Tariffs: US/EU Credit Distribution

The US has announced measures to protect the Steel and Aluminium sectors in the US. If implemented, the policy will impose tariffs of 25% (Steel) and 10% (Aluminium) on imports into the US, without exceptions.

This is good news for the domestic metal producers, but potentially bad news for US manufacturers who are heavy importers of either metal – such as Boeing, Ford, Caterpillar, Anheuser-Busch and MillerCoors.

These companies will benefit from recent tax cuts and other domestic economic policies, but tariffs will squeeze their margins unless they are able to fully substitute in favour of domestic metal supplies.  This will be less onerous for the Steel companies (who import about 30% of raw metal) than for the Aluminium companies (who import 90%).

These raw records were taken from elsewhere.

Ba3Rh2O7 (space group I4/mmm) was studied in ML-r2SCAN, where its bulk modulus K equals 131 GPa.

Learned estimates of DFT results for possibly hypothetical materials (not first-principles results):

We ran ML-r2SCAN+rVV10 on SrCaTe2 (R-3m) and found that its hole mass is 0.60 m₀.
We ran ML-r2SCAN with HSE06 band edges on the diamond(111)/ScPd₂Ga interface (remark: this method failed a lab check) and found that its n-type SBH is 4.15 eV.
When monoclinic Ga₇AsSe₂₀ (Cm, No. 8) is calculated with ML-HSEsol, the ε∞ is 8.3.
When the LaAlO₃/NaNb₀.₇₅Sb₀.₂₅O₃ heterojunction (substrate: LaAlO₃(001)) is calculated with an ML model of a dielectric-dependent hybrid + spin-orbit coupling (remark: this method failed a lab check), the ΔEc (NaNb₀.₇₅Sb₀.₂₅O₃ relative to LaAlO₃) is -1.92 eV.
When orthorhombic Y₂In₉Ni₁₂ (Imm2, No. 44) is calculated with ML-r2SCAN, quasi-harmonic to first order, the mean linear thermal expansion coefficient at 300 K from r2SCAN is 13.7 ×10⁻⁶ K⁻¹.
When orthorhombic Sc₃SbS₂ (Immm, No. 71) is calculated with ML-r2SCAN+rVV10, the shear modulus is 55 GPa.
When the (311) surface of SrAu4Sb (F-43m) is calculated with ML-r2SCAN, the surface energy γ is 0.63 J/m2.
We ran ML-r2SCAN+rVV10 on orthorhombic K₂NaLi₂TlI₆ (Ima2, No. 46) and found that its hole mass is 1.55 m₀.
When tetragonal Ag₁₅InAl₄ (P4/mmm, No. 123) is calculated with ML-r2SCAN, the shear modulus is 27.2 GPa.
We ran ML-r2SCAN on the (112) surface of AgInS2 (P-4m2) and found that its IP is 5.93 eV.
We ran ML-r2SCAN on the (10-10) surface of Y2MgHf3 (P-3m1) and found that its work function φ is 3.25 eV.
We ran ML-HSE06 on amorphous As29Sb29Ge25Te17 (remark: a learned potential made the glass) and found that its predicted gap without tail states is 1.29 eV.
We ran ML-r2SCAN+D3 on amorphous As41Ge16Se27Te16 (remark: a learned potential made the glass) and found that its formation energy per atom is 0.02 eV atom⁻¹.
When the (0001) rhombohedral La₈Ge₃PTe₄ surface (R3̄m, No. 166) is calculated with ML-r2SCAN+rVV10, the work function φ is 4.33 eV.
When amorphous Ti48Al35La17 oxide is calculated with ML-r2SCAN+rVV10 (remark: a learned potential made the glass), the modulus of elasticity is 119 GPa.
We ran ML-r2SCAN+rVV10 on monoclinic Mg₆Si₂SnSe₁₂ (Cc, No. 9) (temperature: 300) and found that its κL (avg., isotopically pure, 300 K, r2SCAN-BTE) is 1.32 W/mK.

SrYAgS2Se [Cmcm] by ML-r²SCAN+rVV10 and r²SCAN → IR intensity of the most intense mode 587 km/mol
RbNa2BSe2O [Pmmn] by ML-r²SCAN → IR intensity of the most intense mode 932 km/mol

Within ML-r2SCAN+U, the Ni–Hf antisite pair in NiHfS<sub>3</sub> in Fmm2 (charge: 0) is found to have a formation energy of a pair of neighbouring anti-site defects of 1.79 eV.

Predictions of a model fitted to DFT (not simulated directly)

La0.56Si0.44O1.5N0.15 glass / ML-HSE (remark: a learned potential made the glass) / estimated band gap including tail states 4.9 eV
Ra3LaAlTiO8 [Pc], temperature: 300 / ML-r²SCAN / Tr(κL)/3 of the isotopically pure material at 300 K (BTE, r2SCAN functional) 1.0 W m⁻¹ K⁻¹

- (Ti,Nd)Ox-inserted amorphous SiO2/HfO2 (inserted cations: 75% Ti, 25% Nd): ML-r2SCAN (remark: a learned potential made the glass; this method failed a lab check; the HfO2 is largely crystalline) threshold shift -0.186 V
- indium gallium oxide InGaO3 in R-3, No. 148, Ni atom occupying an In lattice site, growth conditions giving the lowest defect formation energy: ML-r2SCAN with HSE06 band edges (remark: further charges may be stable) formation energy with Fermi level in mid gap 0.79 eV
- CaSiO3 in C2/c, No. 15, Y atom occupying a Ca lattice site: ML-DD-RSH-CAM (remark: further charges may be stable) transition level above valence band (+1/0) 7.89 eV
- CsNaNbOF5 in Pbcn, No. 60: ML-r2SCAN hole mass 23.0 m_e
- intermetallic Sc2In2OsW in P6mm, No. 183: ML-r2SCAN shear modulus 54 GPa
- Y3Ti4Si2 in P-62m: ML-r2SCAN predicted band gap 0.00 eV
- Te in Co at 850 K: ML-r2SCAN free energy of segregation to grain boundaries -0.83 eV
- melt-quenched amorphous B0.52Si0.18Zn0.16Al0.14O1.51: ML-r2SCAN+rVV10 (remark: a learned potential made the glass) density 2.57 g/cm³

Estimates, from a fitted model

Columns: ML-estimated relative permittivity; ML-estimated total thermal conductivity [W/(cm K)]; ML-estimated formation enthalpy [eV/atom]
Ba2Sr2P2O 31.7, 0.010, -1.7
Sr3CaTa2O9 25.8, 0.023, -3.3
Si4N2O5 5.5, 0.15, -2.5
MgHfNb2S8 (space group P2/c, no. 13) 28.1, 0.017, -1.3
NaTa0.36Nb0.64O3 67, 0.022, -2.8
Cd0.97Mn0.03O 18.6, 0.062, -1.3
MnPd3Se6O22 6.6, 0.034, -0.8
CuBi8Ru6O25 38.4, 0.022, -1.2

# ML estimates for known or invented materials (not simulated directly)

- AuGa on InP(001): ML-r2SCAN interface energy 0.6 J/m²
- YCu5 on 3C-SiC(001): ML-r²SCAN with HSE06 band edges (remark: this method failed a lab check) electron barrier 0.5 eV
- MgSb4Se7 in P-3m1, No. 164: ML-r²SCAN and r²SCAN+rVV10 static permittivity 100
- a-Pb0.62Y0.24Zr0.14O1.17N0.06: ML-r²SCAN+rVV10 (remark: a learned potential made the glass) formation energy -2.2 eV/atom
- single-layer MoS2 contacted by Y (0001): ML-r²SCAN+rVV10 with HSE06 band edges (remark: this method failed a lab check) electron barrier 0.5 eV
- Zn3MoO6 in P1, No. 1: ML-r2SCAN static permittivity 20
- single-layer ZrS3 contacted by Ag (110): ML-r²SCAN+rVV10 with HSE06 band edges (remark: this method failed a lab check) electron barrier 0.1 eV
- Nb3Cr2Co3C in P63/mcm, No. 193, (21-30) face: ML-r2SCAN work function 4.1 eV
- TaSc2Al4 in I4/mmm, No. 139: ML-r2SCAN plasma frequency 3.8 eV
- monoclinic ScTaO4 (110) on top of tetragonal BaTe2 (112): ML-r²SCAN+rVV10 with HSE06 band edges valence offset (film less substrate) -3.8 eV
- single-layer GeSe contacted by Co (10-10): ML-r²SCAN+rVV10 unrelaxed work of separation 3.1 J/m²
- Sc4GaTe in P4/nmm, No. 129: ML-r²SCAN+rVV10 bulk modulus 74 GPa
- a-Si0.9Al0.1O1.39N0.37: an ML model of a learned potential density 2.5 g/cm³
- NbRh3 on F-terminated diamond(110): ML-r2SCAN interface energy -2.4 J/m²
- a-Sr0.52W0.4Si0.08O0.27N1.07: ML-r²SCAN+rVV10 (remark: a learned potential made the glass) formation energy -1.6 eV/atom
- a-In2O3-SnO2-ZnO (35.1 mol% In2O3 and 5.4 mol% ZnO, balance SnO2): ML-r²SCAN+rVV10 (remark: a learned potential made the glass) density 6.7 g/cm³
- hexagonal MoTe2 (0001) on top of hexagonal CdSe (10-10): ML-r²SCAN+rVV10 (remark: this method failed a lab check) work of separation 0.3 J/m²
- amorphous N50Ti25Ba25 oxide: ML-r²SCAN with HSE06's shift (remark: a learned potential made the glass; this method failed a lab check) estimated Tauc gap 4.1 eV
- amorphous Si70Ga30 oxide: ML-r²SCAN+rVV10 (remark: a learned potential made the glass) density 2.8 g/cm³
- Sr0.5Ca0.5Zr0.75Hf0.25O3/BaTiO3 heterojunction on LaScO3(001): an ML model of a dielectric-dependent hybrid with spin–orbit coupling (remark: this method failed a lab check) electron barrier from the first layer into the second -2.1 eV
- Co2CuNi3Bi2O10 in Pm, No. 6: ML-r²SCAN+U hole mass 3.1 m_e
- a-SiO2–Y2O3–Ta2O5 (60.1 mol% SiO2, 22.4 mol% Y2O3, 17.5 mol% Ta2O5): ML-HSE06 (remark: a learned potential made the glass) estimated gap with tail states 5.2 eV
- Pd (111) deposited on A-type sesquioxide-structured La2O3 (0001): ML-r²SCAN+rVV10 with HSE06 band edges electron barrier 2.9 eV
- Bi2NiAl4O10 in C2/c, at 300 K: ML-r²SCAN+U isotopically pure lattice thermal conductivity 4 W/(m K)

YMgSn2 (I-42m) by ML-r²SCAN -> least unscreened plasma energy over polarisations 2.04 eV
Ti2Fe2CoPtAl2 (P-4m2) by ML-r²SCAN -> permittivity at 633 nm (ε1) 12.3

V2AlC(0001) [P6_3/mmc]/CaSO4(001) [Cmcm] contact
functional: ML-r²SCAN+rVV10 with HSE06 band edges
remark: this method failed a lab check
n-type SBH: 2.67 eV

ZrS(001) [P4/nmm]/YCuO2(10-10) [P6_3/mmc] contact
functional: ML-r²SCAN+rVV10 with HSE06 band edges
remark: this method failed a lab check
n-type SBH: 1.23 eV

Y4C5(010) [Pbam]/GaSb(111)B [F-43m] contact, fit 3
functional: ML-r²SCAN+rVV10 with HSE06 band edges
remark: this method failed a lab check
n-type SBH: 0.52 eV

TiAl(110) [P4/mmm]/AuI(001) [P4_2/ncm] contact
functional: ML-r²SCAN+rVV10 with HSE06 band edges
remark: this method failed a lab check
n-type SBH: 1.53 eV

I-43d Cu15Si4(100) on Fm-3m NaH(100), fit 2
functional: ML-r²SCAN+rVV10 with HSE06 band edges
remark: this method failed a lab check
n-type SBH: 1.93 eV

P-6m2 NbN(10-10) on P63mc GaN(10-10)
functional: ML-r²SCAN+rVV10 with HSE06 band edges
remark: this method failed a lab check
n-type SBH: 1.48 eV

Pt2Si(112) [I4/mmm]/InSe(0001) [P-6m2] contact
functional: ML-r²SCAN+rVV10 with HSE06 band edges
remark: this method failed a lab check
n-type SBH: 0.04 eV

MoP(10-11) [P-6m2]/SrF2(111) [Fm-3m] contact
functional: ML-r²SCAN+rVV10 with HSE06 band edges
remark: this method failed a lab check
n-type SBH: 2.95 eV

Fm-3m Co2MnSi(110) on R-3m Bi2Te2Se(0001)
functional: ML-r²SCAN+rVV10 with HSE06 band edges
remark: this method failed a lab check
n-type SBH: -0.76 eV

Al(111) [Fm-3m]/CaMg2N2(0001) [P-3m1] contact
functional: ML-r²SCAN+rVV10 with HSE06 band edges
remark: this method failed a lab check
n-type SBH: 1.88 eV

Pm-3m NiAl(111) on Fm-3m RbF(100)
functional: ML-r²SCAN+rVV10 with HSE06 band edges
remark: this method failed a lab check
n-type SBH: 1.31 eV

Fm-3m LaMg3(100) on Fm-3m CdF2(111)
functional: ML-r²SCAN+rVV10 with HSE06 band edges
remark: this method failed a lab check
n-type SBH: 0.05 eV

Ru(0001) [P6_3/mmc]/SrMg2Bi2(0001) [P-3m1] contact
functional: ML-r²SCAN+rVV10 with HSE06 band edges
remark: this method failed a lab check
n-type SBH: 0.16 eV

YIr2(110) [Fd-3m]/SrZn2As2(0001) [P-3m1] contact
functional: ML-r²SCAN+rVV10 with HSE06 band edges
remark: this method failed a lab check
n-type SBH: 0.61 eV

W(110) [Im-3m]/KCl(100) [Fm-3m] contact, fit 2
functional: ML-r²SCAN+rVV10 with HSE06 band edges
remark: this method failed a lab check
n-type SBH: 2.19 eV

Ho(0001) [P6_3/mmc]/AgAlTe2(101) [I-42d] contact
functional: ML-r²SCAN+rVV10 with HSE06 band edges
remark: this method failed a lab check; 4f levels left out
n-type SBH: 0.70 eV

| compound | space group | system | method | remark | result |
|---|---|---|---|---|---|
| YAg₂Ga | Fm-3m | neutral missing yttrium atom (V(Y)), at the Y-rich extreme | ML-r²SCAN | - | energy of formation 1.50 eV |
| Ca8Zn3Cd2Hg12Se10O15 | P-1 | - | ML-r²SCAN | - | modulus of rigidity 18.6 GPa |
| amorphous Si68W32 oxynitride with 81% N | - | - | ML-r²SCAN | a learned potential made the glass | dielectric constant κ (static) 11.4 |
| TiIr₃(110) [Pm-3m]/Y₂SiO₅(11-1) [C2/c] interface, lattice match 2 | - | - | ML-r²SCAN+rVV10 | this method failed a lab check | interface separation energy 1.81 J/m² |
| CrO(PO₄) | P4/n | (001)-oriented surface | ML-r²SCAN | - | E_ads of H₂O (r2SCAN) -0.81 eV |
| YRhAgSi2 | Imm2 | - | ML-r²SCAN | - | Drude plasma frequency 4.45 eV |
| BiSb₇Te₁₂ | C2/m | zinc-on-bismuth substitution (Zn(Bi)) | an ML model of the study of a defect (r²SCAN+rVV10, against HSE06's band edges) | further charges may be stable | formation energy of the defect with the Fermi level at mid-gap, under growth conditions that favour it 0.11 eV |
| Pb₇Nb₁₈O₃₆ | Pm | - | ML-PBEsol | - | K0 105 GPa |
| body-centered tetragonal indium | - | dilute P dopant | ML-r²SCAN | - | solution energy relative to the elemental solute 0.86 eV |
| LiRa₂ICl₄(001) surface | P-1 | - | ML-r²SCAN+rVV10 | - | surface energy per unit area 0.28 J/m² |
| Li₃OBr (lithium oxybromide) | P6₃/mmc | - | ML-r²SCAN | - | ΔHf -1.81 eV atom⁻¹ |
| Mn₂₁BPdRh₃ | Fmmm | - | ML-r²SCAN | - | K0 100 GPa |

Properties predicted by machine learning for possibly hypothetical materials (not first-principles results)

When Ca3Y2MgSi7Au7 (Imm2) is calculated with ML-r2SCAN, the √⟨v_F²⟩ is 5.56 ×10⁵ m/s.
We ran ML-r²SCAN+rVV10 on WMnTeS₃ (P3m1) and found that its √⟨v_F²⟩ is 2.04 ×10⁵ m/s.
When YSc₃Mg (Pm3̄m) is calculated with ML-r2SCAN, the √⟨v_F²⟩ is 2.20 ×10⁵ m/s.
We ran ML-r2SCAN on B₂OBi (C2/c) and found that its √⟨v_F²⟩ is 10.5 ×10⁵ m/s.
We ran ML-r2SCAN on SrCoZrS₃ (Cmcm) and found that its √⟨v_F²⟩ is 2.27 ×10⁵ m/s.
We ran ML-r2SCAN on ZnCo₄Ga₈ (I4/mmm) and found that its √⟨v_F²⟩ is 3.97 ×10⁵ m/s.
When Li₃AgZn (Cmcm) is calculated with ML-r2SCAN, the √⟨v_F²⟩ is 8.7 ×10⁵ m/s.
We ran ML-r2SCAN on La₂IrPd (Amm2) and found that its √⟨v_F²⟩ is 5.90 ×10⁵ m/s.
We ran ML-r2SCAN on TmCuAs2 (P4/nmm) and found that its √⟨v_F²⟩ is 10.7 ×10⁵ m/s.
We ran ML-r2SCAN on La₂HfPt₄B₃ (P4̄m2) and found that its √⟨v_F²⟩ is 3.76 ×10⁵ m/s.
We ran ML-r2SCAN on ordered Mg₁.₅Zn₃.₅Pd (R3̄m) and found that its √⟨v_F²⟩ is 8.0 ×10⁵ m/s.
When Co₂HPd (P4/mmm) is calculated with ML-r2SCAN, the √⟨v_F²⟩ is 4.43 ×10⁵ m/s.
We ran ML-r2SCAN on Hf₂Zr₃Nb₃Sb₄As₄ (P4/mmm) and found that its √⟨v_F²⟩ is 4.28 ×10⁵ m/s.
We ran ML-r2SCAN on Th₅Fe₄Cu₇Rh₃ (P4/mmm) and found that its √⟨v_F²⟩ is 2.59 ×10⁵ m/s.
When CaTi₂Ag₂ (I4/mmm) is calculated with ML-r2SCAN, the √⟨v_F²⟩ is 3.31 ×10⁵ m/s.
When Ba₄Zn₃In (Pmm2) is calculated with ML-r2SCAN, the √⟨v_F²⟩ is 3.16 ×10⁵ m/s.
When Mn₃CuAl₄ (Pmmm) is calculated with ML-r2SCAN, the √⟨v_F²⟩ is 3.80 ×10⁵ m/s.
When InNi₄Pd₈ (I4/mmm) is calculated with ML-r2SCAN, the √⟨v_F²⟩ is 3.56 ×10⁵ m/s.
We ran ML-r2SCAN on Ba2PdAs2 (C2/m) and found that its √⟨v_F²⟩ is 3.21 ×10⁵ m/s.
We ran ML-r2SCAN on Ca₄FeCu₅Ni₃ (P4mm) and found that its √⟨v_F²⟩ is 3.80 ×10⁵ m/s.
When La₄MgNb₃N₈ (R3̄m) is calculated with ML-r2SCAN, the √⟨v_F²⟩ is 5.16 ×10⁵ m/s.
We ran ML-r2SCAN on MgIr₂Sn (Fm3̄m) and found that its √⟨v_F²⟩ is 5.76 ×10⁵ m/s.
We ran ML-r2SCAN on Pd2NiZn (P4/mmm) and found that its √⟨v_F²⟩ is 4.33 ×10⁵ m/s.
We ran ML-r2SCAN on Au₈PdAg₂ (C2/m) and found that its √⟨v_F²⟩ is 11.4 ×10⁵ m/s.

ML-r2SCAN + spin-orbit coupling gives Na2SnBr6 (P4/mnc) an Eg (r2SCAN+SOC) of 2.08 eV.
ML-r2SCAN predicts that melt-quenched amorphous B11Co9W80 (remark: a learned potential made the glass) has a mean coordination number (MCN) of 12.4.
A fitted model's guesses for known or invented materials (not first-principles results).

| compound | symmetry | theory | remark | highest optical phonon frequency at Γ [cm^-1] |
|---|---|---|---|---|
| KBrO3 | R3m | ML-r2SCAN | without LO-TO splitting | 810 |
| BiCa2Mo3O10 | #15 | ML-r2SCAN | without LO-TO splitting | 757 |
| BaBeI6Na2 | #36 | ML-r2SCAN+rVV10 | without LO-TO splitting | 397 |
| AgAs2CoLa2O2 | #115 | ML-r2SCAN | without LO-TO splitting | 424 |
| Pt2VO6 | C2/m | ML-r2SCAN | without LO-TO splitting | 690 |
| BiSe2Tl | #166 | ML-r2SCAN+rVV10 | without LO-TO splitting | 149 |
| GaP5Sr6 | #193 | ML-r2SCAN | without LO-TO splitting | 350 |
| MoO7Te2 | #31 | ML-r2SCAN+rVV10 | without LO-TO splitting | 958 |
| AuS8Sc5 | #216 | ML-r2SCAN+rVV10 | without LO-TO splitting | 379 |
| Al4As4CdS | #31 | ML-r2SCAN | without LO-TO splitting | 423 |
| HfZr2Se6 | P-3m1 | ML-r2SCAN+rVV10 | without LO-TO splitting | 254 |
| Co6Ge2C | P4/mmm | ML-r2SCAN | without LO-TO splitting | 620 |
| MgCo6Si6 | I41md | ML-r2SCAN | without LO-TO splitting | 496 |
| CaIn2Se4 | #70 | ML-r2SCANh | without LO-TO splitting | 254 |
| As2GaK2Li | #64 | ML-r2SCAN | without LO-TO splitting | 343 |
| F6GaSc | #148 | ML-r2SCAN | without LO-TO splitting | 620 |
| As3B4P | #25 | ML-r2SCAN+rVV10 | without LO-TO splitting | 773 |
| K2Li4O6U | #164 | ML-r2SCAN | without LO-TO splitting | 727 |
| Cr2P2H4CSeO12 | Cc | ML-r2SCAN+U | without LO-TO splitting | 3775 |
| NbO5P | #9 | ML-r2SCAN | without LO-TO splitting | 1163 |
| BMo2Pt | #194 | ML-r2SCAN | without LO-TO splitting | 625 |
| Bi4CaS7 | #8 | ML-r2SCAN+rVV10 | without LO-TO splitting | 300 |
| CdZn2Te2S | Cmc21 | ML-r2SCAN+rVV10 | without LO-TO splitting | 294 |
| Al4O12Sn3 | #1 | ML-r2SCAN | without LO-TO splitting | 829 |
| RbLaSiSe4 | C2/m | ML-r2SCAN+rVV10 | without LO-TO splitting | 463 |
| As2Te2Se | P21/c | ML-r2SCAN+rVV10 | without LO-TO splitting | 252 |
| CrCuF5 | #15 | ML-r2SCAN+U | without LO-TO splitting | 636 |
| ClOP | #4 | ML-r2SCAN+rVV10 | without LO-TO splitting | 929 |
| Cl4GaK | #19 | ML-r2SCAN+rVV10 | without LO-TO splitting | 383 |
| IrO5Ti2 | #15 | ML-r2SCAN | without LO-TO splitting | 732 |
| Bi2Ca4CdK2O12Pb | #9 | ML-r2SCAN | without LO-TO splitting | 586 |
| O4Pr3S8Ta3 | #14 | ML-r2SCAN+U | without LO-TO splitting | 721 |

The EU is now threatening to retaliate by imposing a range of import tariffs, including those on US auto imports.  There are now significant concerns about a full blown and multilateral trade war.

Aggressive price competition is, in the short term, damaging for all participants, and not just those directly involved in trade – tariff hikes push up costs across the supply chain.  In the longer term, the relative winners of a trade war will be those who have the strongest financial reserves.  As a proxy for this, this note compares the credit distribution of US and EU Corporates.

Exhibit 1 shows the distribution of US and EU (ex-UK) Corporates according to their Credit Benchmark Consensus (“CBC*”) ratings.

Exhibit 1: Comparison of Corporate credit distribution – US vs EU (ex-UK)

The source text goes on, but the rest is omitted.